We combined entertainment with favors for the kids by making more of the Frozen-In-Ice game. I used all dinosaurs last time. This year, we mixed it up with bugs, butterfly rings, lizards, frogs, snakes, and a few dinosaurs. We found them all at the Dollar Store. One other hint on this game – pouring some warmer water on the top will help loosen the blocks of ice from their containers a bit quicker.
We also put out our outside toys, including water guns, small slide, baby pool, and a homemade ladder golf set.

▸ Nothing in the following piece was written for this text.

Within GGA-PBEsol, ordered CdSiP0.5As1.5 (Cm) (P1-type order, 50% pairs of dissimilar atoms) is found to have an electronic density of states near the Fermi level (within about 0.4 eV) of 0.125 states/eV per atom and a total energy with respect to the C2-ordered phase of 85.64 meV/atom. W2Ru4IrPt (P1) was studied in r²SCAN, where its electronic density of states near the Fermi level (within about 0.4 eV) equals 0.505 states/eV per atom and its total energy with respect to the Amm2-ordered phase equals -2.582 meV/atom. Hf4NbMoN6 (Amm2) was studied in r²SCAN, where its electronic density of states near the Fermi level (within about 0.4 eV) equals 0.302 states/eV per atom, its polycrystalline shear modulus in the Voigt-Reuss-Hill approximation equals 167.6 GPa, its Hill-averaged Young's modulus equals 421.1 GPa, its Poisson's ratio νH in the Hill approximation equals 0.256, its longitudinal wave velocity of the polycrystalline aggregate equals 6.473 km s⁻¹ and its shear sound speed (polycrystalline) equals 3.705 km s⁻¹. Within r²SCAN, Pt3O8 (R-3) is found to have an electronic density of states near the Fermi level (within about 0.4 eV) of 0.604 states/eV per atom. VAu2 (Cmcm) ((010) in-plane biaxial strain of +1.2%) was studied in HSE, where its electronic density of states near the Fermi level (within about 0.4 eV) equals 0.333 states/eV per atom. V6ON5 (I4/mmm) was studied in optB86b-vdW, where its electronic density of states near the Fermi level (within about 0.4 eV) equals 0.755 states/eV per atom. Ba2YAuO6 (P4/mmm) (P4/mmm-type order, 67% pairs of dissimilar atoms) was studied in LDA (remark: doubtful), where its electronic density of states near the Fermi level (within about 0.4 eV) equals 0.809 states/eV per atom. FeNi9Cu2 (P4/mmm) was studied in BLYP, where its electronic density of states near the Fermi level (within about 0.4 eV) equals 1.134 states/eV per atom, its spin polarisation of the electronic states near the Fermi level equals -54.77 % and its largest local spin magnetic moment μ_spin equals 2.779 μB. ordered Zr2Al0.5In0.5 (Cm) was studied in HSE12s, where its electronic density of states near the Fermi level (within about 0.4 eV) equals 0.776 states/eV per atom. IrSn (P2_1/c) was studied in HSE (remark: doubtful: the average over energy may be far from the value at the Fermi level itself, and can even change the other way), where its electronic density of states near the Fermi level (within about 0.4 eV) equals 0.140 states/eV per atom. ordered Hf0.75Ti0.25Se1.75Te0.25 (P3m1) was studied in r²SCAN, where its electronic density of states near the Fermi level (within about 0.4 eV) equals 0.200 states/eV per atom. Y2FeCoGe4 (C2) (Amm2 order) was studied in r²SCAN+rVV10, where its electronic density of states near the Fermi level (within about 0.4 eV) equals 0.693 states/eV per atom.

Party favors usually consist of some plastic junk that is played with for a total of three minutes before collecting behind dressers or at the bottom of toy boxes. I know my kids don’t need any more of that cheap crap, hopefully other parents agree with me. That’s why I feel that the Frozen-In-Ice game is a great compromise. The kids get to go home with something, and yes, it is an inexpensive, plastic toy. But they had to work for it and only end up with a few of them, instead of a big bag of miscellaneous junk.
We saved money by not using decorations. They are nice, but really unnecessary. Balloons blow away or they start to droop after a few hours. Streamers and pretty tablecloths end up in the garbage. Why spend money on these disposable frivolities? I really don’t think the kids notice. And my guess is that the adults may admire nice decorations, but they don’t register the lack of decorations. A table with festively wrapped presents is quite enough décor. Mommy hack: cover the present table with a blanket. Then, when it is time to open gifts, just pick up the blanket with all the presents on top and set it in the grass. Also, while it was too hot out for us to do this, use the cake as a decoration. If you have a great looking cake, show it off! It can serve a dual purpose, centerpiece and dessert.

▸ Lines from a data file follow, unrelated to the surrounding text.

Within SevenNet-0 (machine-learned potential), ordered Ga0.4Al0.6P0.8As0.2 (space group Imm2) (-1.2% biaxial strain in the (010) plane) is found to have an energy relative to the unstrained cell of 2.554 meV/atom and a mean in-plane stress, positive in tension of -1.613 GPa.
KLa2NbO6 (space group C2/m) (-2% biaxial strain in the (001) plane) was studied in PET-MAD-S 1.6 (machine-learned potential), where its energy relative to the unstrained cell equals 7.881 meV/atom and its mean in-plane stress, positive in tension equals -4.091 GPa.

Computed values

antiparallel bilayer of HfS2 on H-MoTe2 sliding from AbA BaC to AbA CbA stacking, registry given bottom first, anions in caps, strained to a shared lattice constant a by optB86b-vdW (remark: not checked against measurements) → in-plane lattice constant 3.563 Å
Au (Fm-3m), Ga on Au's site by RPBE + defect scattering theory → residual resistivity per atomic percent in the dilute limit 2.36 μΩ cm per at.%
Calculated properties

[DD-RSH-CAM] rhombohedral Sb₂Te₃, C-on-Te substitution (CTe), at the 6c position, 3 × Sb at ⟨d⟩ = 3.00 Å: distance between C and its nearest neighbor Sb in the -2 charge state = 2.13 Å, off-center displacement of C (charge state -2) = 0.83 Å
DFT results

Calculations on NaTlO2 [R-3m, No. 166] (at p = 3 GPa) with GGA-PBEsol yield a lowest ω_opt(Γ) (< 0 if imaginary) of 147.0 cm⁻¹, a Tr(κL)/3 at 300 K of 6.503 W/mK, a κL perpendicular to c at 300 K of 7.482 W/mK, a c-axis lattice thermal conductivity at 300 K of 4.543 W/mK and an isotopically pure lattice thermal conductivity κ_pure at 300 K, averaged over x, y and z of 6.512 W/mK.
Calculations on CaAl2Si2-type BaCd2As2 [P-3m1] with HSE06@PBE yield a calculated electronic band gap of 0.93 eV. Experiment gives it a band gap of 0.73 eV (powder, photoluminescence).
With optB88-vdW, we obtain for Rb2IBr [P4/mmm] a mixing energy relative to RbI and RbBr in the Fm-3m structure of 18.48 meV atom⁻¹.
Calculations on β-silicon carbide with GGA-PBEsol yield a lattice constant a of 4.364 angstrom, a density of 3.203 g cm⁻³, an average nearest-neighbor distance ⟨dNN⟩ of 1.890 angstrom, a shortest center-to-vertex distance in the C coordination polyhedron of 1.890 angstrom and a maximum distance from C to its first-shell neighbors of 1.890 angstrom. In the lab, it shows a = 4.348 Å (β (sphalerite), 298 K) and a density of 3.211 g/cm³ (3C).
Calculations on MgTi3B8 [P6/mmm, No. 191] with GGA-PBEsol yield an atomic volume of 8.6 Å³/atom.
With r²SCAN, we obtain for cesium auride [Pm-3m, No. 221] a Hill-averaged Poisson ratio of 0.256, a longitudinal wave velocity of the polycrystalline aggregate of 1.882 km s⁻¹, an isotropic aggregate VS of 1.078 km s⁻¹ and a θD^el of 105.0 K. In experiments on CsAu (Pm-3m), the Debye temperature is 72 K (CsCl type, 4.2 K, from recoil-free fraction relative to metallic Au, at 1 bar, 197Au Mössbauer spectroscopy).
Calculations on B2 ScAg [Pm-3m] (at 10 GPa) with revPBE yield an electronic DOS in a window of about ±0.2 eV centered on the Fermi energy of 0.810 states/eV per atom, an average Fermi velocity of 4.538 10⁵ m/s, a free-carrier plasma energy averaged over all directions of 5.270 eV and a product of resistivity and electron mean free path, averaged over directions of 9.411 10⁻¹⁶ Ω m².
With r²SCAN, we obtain for Hf2Ir [I4/mcm] a formation energy of -0.75 eV per atom.
With GGA-PBEsol, we obtain for CoNiSn2 [P4/mmm, No. 123] a lowest ω_opt(Γ) (< 0 if imaginary) of 65.68 cm⁻¹.
Calculations on zinc-blende aluminum phosphide (biaxially strained by +2% in the (001) plane) with PBE0 yield a calculated minimum direct energy gap of 4.618 eV. Measurements on unstrained AlP (zincblende, F-43m) find a smallest direct gap of 3.63 eV (4 K, optical).
Calculations on Al2La [Fd-3m, No. 227] (at the lattice parameters of Mg2La) with GGA-PBEsol yield an electronic DOS in a window of about ±0.2 eV centered on the Fermi energy of 0.776 states/eV per atom.
With GGA-PBEsol, we obtain for Pt2Ga3 [P-3m1, No. 164] a lattice constant a of 4.243 angstrom, a lattice constant c of 5.219 angstrom, a density of 12.23 g cm⁻³, an average nearest-neighbor distance ⟨dNN⟩ of 2.524 angstrom, a shortest center-to-vertex distance in the Ga coordination polyhedron of 2.507 angstrom and a maximum distance from Ga to its first-shell neighbors of 3.078 angstrom. Experimentally, it has a = 4.22, c = 5.17 Å (D5_13).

I’m not counting the Transformer that we bought for Goofball last month on his birthday. The kids don’t receive any presents from us at the party. We don’t feel the need to show off in front of friends and family by presenting the birthday child with a big, expensive gift. I do have a tradition involving personalized birthday shirts. I make something special with their name and age on it. This year, I found clearance shirts, bought some My Little Pony fabric, and used puffy paint from my craft supplies. I will mention the gift that Tornado received from us on her actual birthday, my collection of ponies. She is three years old, the toys are brand new to her. Tornado was ecstatic to receive so many ponies. I recommend taking a look through your old things for toys to share instead of buying new ones – sentimental recycling at its best!

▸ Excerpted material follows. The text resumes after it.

Computed values

With r2SCAN, we obtain for K1 O1 Tl1 in C2/m a mdh* of 2.9 m_e, an effective DOS Nv (T = 300 K) of 1.2e+20 per cm³ and a ΔE(VB1–VB2) of 0.89 eV.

I did not buy or print out any invitations. Instead, we contacted everyone via Facebook or with a phone call. In the past, we rented tables and chairs. This year we borrowed tables from a neighbor and asked some of the guests to bring chairs with them.
My top priority was for the kids to have fun with their friends and feel special. By all accounts, the party was a complete success. While I am more than willing to spend money on my children, it must serve a purpose. There is no need to shower them with expensive gifts, hire outside entertainment, or cover the venue with decorations. All of that spending and waste is unnecessary, whether it’s just for the sake of it or to appease the expectations of others. What the children truly need is love, attention, and the opportunity to enjoy themselves.